Michael Peterson
Professor, University of Nebraska at Omaha
Omaha, Nebraska, USA
Chair, ICA Commission on Maps and the Internet
Email: [email protected]
While we don’t know when the first map was made, the last one was created just a fraction of a second ago. No longer restricted to paper, maps are now transmitted almost instantly and delivered to the user in a fraction of the time required to distribute maps on paper. They are also viewed in a more timely fashion. The paper discusses the growth of map use, espacially internet map use, over time
The Internet is redefining how maps are used. Maps on the Internet are more interactive. They may be constructed by interacting with an online database, thus engaging the map user on a higher level than is possible with a map on paper. In addition, the Internet is making it feasible to more easily distribute different kinds of cartographic displays such as animations. The Internet presents the map user with both a faster method of map distribution and different forms of human-map interaction.
The adoption of the Internet has been particularly dramatic since the mid-1990s. The number of users has increased rapidly as the technology has spread beyond North America and Europe. For the distribution of maps, three major changes in the development of the Internet can be identified. In the first stage, paper maps were simply scanned and distributed like pictures. In the second stage, beginning in about 1997, the Web emerged as a major form of delivery. In the third stage, the continued development of this form of map delivery is dependent on solving specific problems related to map delivery, map design and map use. Solutions to these problems are technical and philosophical, and will have a major influence on how cartography develops in the future. Further, these issues will require international cooperation in their solution.
Maps and the Medium
It is impossible to know when the first map was made. The pictures of animals that have been discovered on cave walls from between 10,000 and 20,000 years ago are an indication that these early humans could represent objects from the real world in abstract form as a series of lines and shapes. The necessity for humans to communicate information about the environment makes it likely that maps were drawn much before this time – perhaps with a stick in sand, to be destroyed long ago by the agents of weathering.
While we don’t know when the first map was made, the last one was created just a fraction of a second ago. It was a map that was constructed on an Internet map server and subsequently transmitted through the Internet as electronic impulses and viewed on a computer monitor.
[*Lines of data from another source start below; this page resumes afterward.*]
Rough figures, taken from calculations and perturbed at random.

Q: What is the approximate r²SCAN Gibbs energy of GB segregation for Ca-doped Ag at 400 K? A: about -0.55 eV.
Approximate HSE06 predicts the association energy (> 0 is attractive) for neutral defects for N on As's site next to O on As's site in zinc-blende GaAs (F-43m) to be 0.6 eV.
For a system consisting of Ge hopping between interstitial positions in zinc-blende BN (F-43m, charge state +2), the approximate HSE06 three-dimensional migration energy is 4.80 eV.
Checked the approximate r²SCAN migration barrier height along [0 1 0] for Br hopping between interstitial positions in ordered crystalline InGaZnO₄ (P2/m, charge state -1) (remark: r2SCAN's barrier changed by -0.40 eV from the smaller supercell to the larger, so it may not be converged in the cell's size; In r2SCAN another form that isn't compact lies up to 0.2 eV below the one that the barrier counts from) and got 1.31 eV.
Here the trap depth Ec − Et (-2/-4) for B on Si's site next to P on Si's site in Si2N2O (Cmc21) (remark: some electrons of B_Si–P_Si(-4) may be the host's own; B_Si–P_Si(-4) may not be converged; the host may rearrange around B_Si–P_Si(-4)) is given by approximate HSE06 as -0.05 eV.
The approximate r²SCAN data give the E_form(vacancy) for Ir-vacancy-assisted migration of Ir-site Pt in Ir as 1.5 eV.
Using approximate r2SCAN+rVV10 with HSE06 band edges, we find that the CBO (GeTe − LaAlO₃) for rhombohedral GeTe(11-20) on a rhombohedral LaAlO₃(11-20) substrate is about -0.54 eV.
Within approximate HSE06, the trap depth Ec − Et (+2/0) for an As–As defect pair (As_C–As_C) in diamond (C) (remark: As_C–As_C(0) has rearranged away from the named sites; the host may rearrange around As_C–As_C(0); As_C–As_C(0) may not be converged) comes to about 2.37 eV.
For a system consisting of a Σ9(221) grain boundary in Ir with Si in hole 1, the approximate r2SCAN (Ansatz, relaxing) per-defect segregation energy is -0.80 eV.
Next is YCuS₂(100) on a Li₃TaO₄(001) substrate, where approximate r2SCAN+rVV10 with HSE06 band edges puts the CBO (YCuS₂ − Li₃TaO₄) at about -0.22 eV.
Applied to a Zr–O defect pair (Zr_Hf–Oᵢ) in baddeleyite-type HfO₂, approximate PBE0 gives the trap level Et − Ev (+2/0) as about 1.44 eV.
Next is the 1L ZrS₂/W(111) interface (remark: the sheet didn't stay whole; this method failed a lab check: a barrier's change between two contacts, against spectra), where approximate r2SCAN+rVV10 with HSE06 band edges puts the barrier height ΦBn at about 0.9 eV.
The entry for a Sn–O defect pair (Sn_Si–Oᵢ) in quartz (SiO₂) (P3₂21) (remark: the host may rearrange around Sn_Si–O_i(-1)) records the approximate PBE0 association energy (> 0 is attractive) for (Sn_Si–Oᵢ)′ from Sn_Si× + Oᵢ′ as about 1.26 eV.
Estimated by a model fitted to DFT

When P on Ga's site next to interstitial Mn in InGaZnO4 (P2/m) (an ordered alloy) is calculated with ML-predicted DFT-HSE06 (remark: shallow levels aren't counted), the E(+2/+3) - E_VBM is 1.99 eV.

We ran ML-estimated DFT-HSE06 on selenium at the oxygen position adjacent to a native oxygen interstitial in monoclinic hafnium dioxide (remark: shallow levels aren't counted) and found that its E(−2/0) - E_VBM is 3.05 eV.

No longer restricted to clay tablets or even paper, maps are now transmitted almost instantly from place to place. The number of maps distributed through the Internet is phenomenal. Individual websites now respond to nearly a million map requests every hour (Nofi, 2001). An important milestone was reached sometime during the latter part of the 1990’s as more maps were being transmitted through the Internet than were being printed on paper.
The meaning of maps in a technological world is particularly important. Advancements in the sciences, in the exploration for resources, and in other areas of study are the result of a continued emphasis on the analysis of data in visual form. What people derive from these displays is information – information that is of incalculable value. It is this information that ultimately gives meaning to mapping. For centuries, paper has been used as the medium of cartography. The computer began to be used in the 1960s and soon evolved as a display device for maps. Then, the computer and communications technology combined to create a new method of map distribution.
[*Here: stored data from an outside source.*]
Surrogate-model predictions

At the surrogate HSE06 level, interstitial F directly beside a single C vacancy in C [Fd-3m] (remark: shallow levels aren't counted) shows a transition level above valence band (+1/0) of 0.82 eV.
At the ML-HSE06 level, a complex of Cd in place of one Al atom and substitutional Sr on the Al sublattice in zinc-blende AlAs (remark: shallow levels aren't counted) shows a 0/-1 thermodynamic level (from VBM) of 0.57 eV.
Surrogate-model predictions

{"compound": "Nb3B2(100)/SrMg2Sb2(10-11) interface", "method": "surrogate r2SCAN+rVV10", "remark": "this method failed a lab check: work of separation", "work of separation [J/m²]": 1.67}
{"compound": "TiIr3(100)/tetragonal yttrium disilicide (101) interface", "method": "surrogate r2SCAN+rVV10", "work of separation [J/m²]": 5.12}
{"compound": "Pm-3m ZrRh3(110) on Fm-3m Rh(100)", "method": "surrogate r2SCAN+rVV10", "work of separation [J/m²]": 4.9}
{"compound": "Fd-3m LuIr2(111) on P3121 IrGe4(0001)", "method": "surrogate r2SCAN+rVV10", "work of separation [J/m²]": 3.42}
{"compound": "Zr3O(11-23)/hexagonal gallium nitride (10-10) interface", "method": "surrogate r2SCAN+rVV10", "remark": "this method failed a lab check: work of separation", "work of separation [J/m²]": 2.92}
{"compound": "P63/mmc WB2(0001) on P-3m1 Li2CeN2(0001)", "method": "surrogate r2SCAN+rVV10", "remark": "this method failed a lab check: work of separation", "work of separation [J/m²]": 1.25}
{"compound": "Ba2OTe(001)/tin sesquisulfide (001) interface", "method": "surrogate r2SCAN+rVV10", "work of separation [J/m²]": 0.35}
{"compound": "scandium arsenide (100)/molybdenum(111) interface", "method": "surrogate r2SCAN+rVV10", "work of separation [J/m²]": 2.5}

Alan Kay (1977), who conceived of the Dynabook and whose design work led to the development of the graphical user interface, argues that the computer is not a tool or an instrument, but a medium.
Marshall McLuhan argued in the 1960s that electronic technology is the medium of our time and is reshaping and restructuring all aspects of life (Miller 1971). McLuhan’s main concern was with the pervasive effect of the medium. Particularly critical of the written word because it has forced us to attend to the recognition of text at the expense of all other sensory stimuli, he argues that this sensory impoverishment was further magnified by printing. In addition, McLuhan argues that we live in a rear-view mirror society (Theall 1971). He states that all new forms of media take their initial content from what preceded them.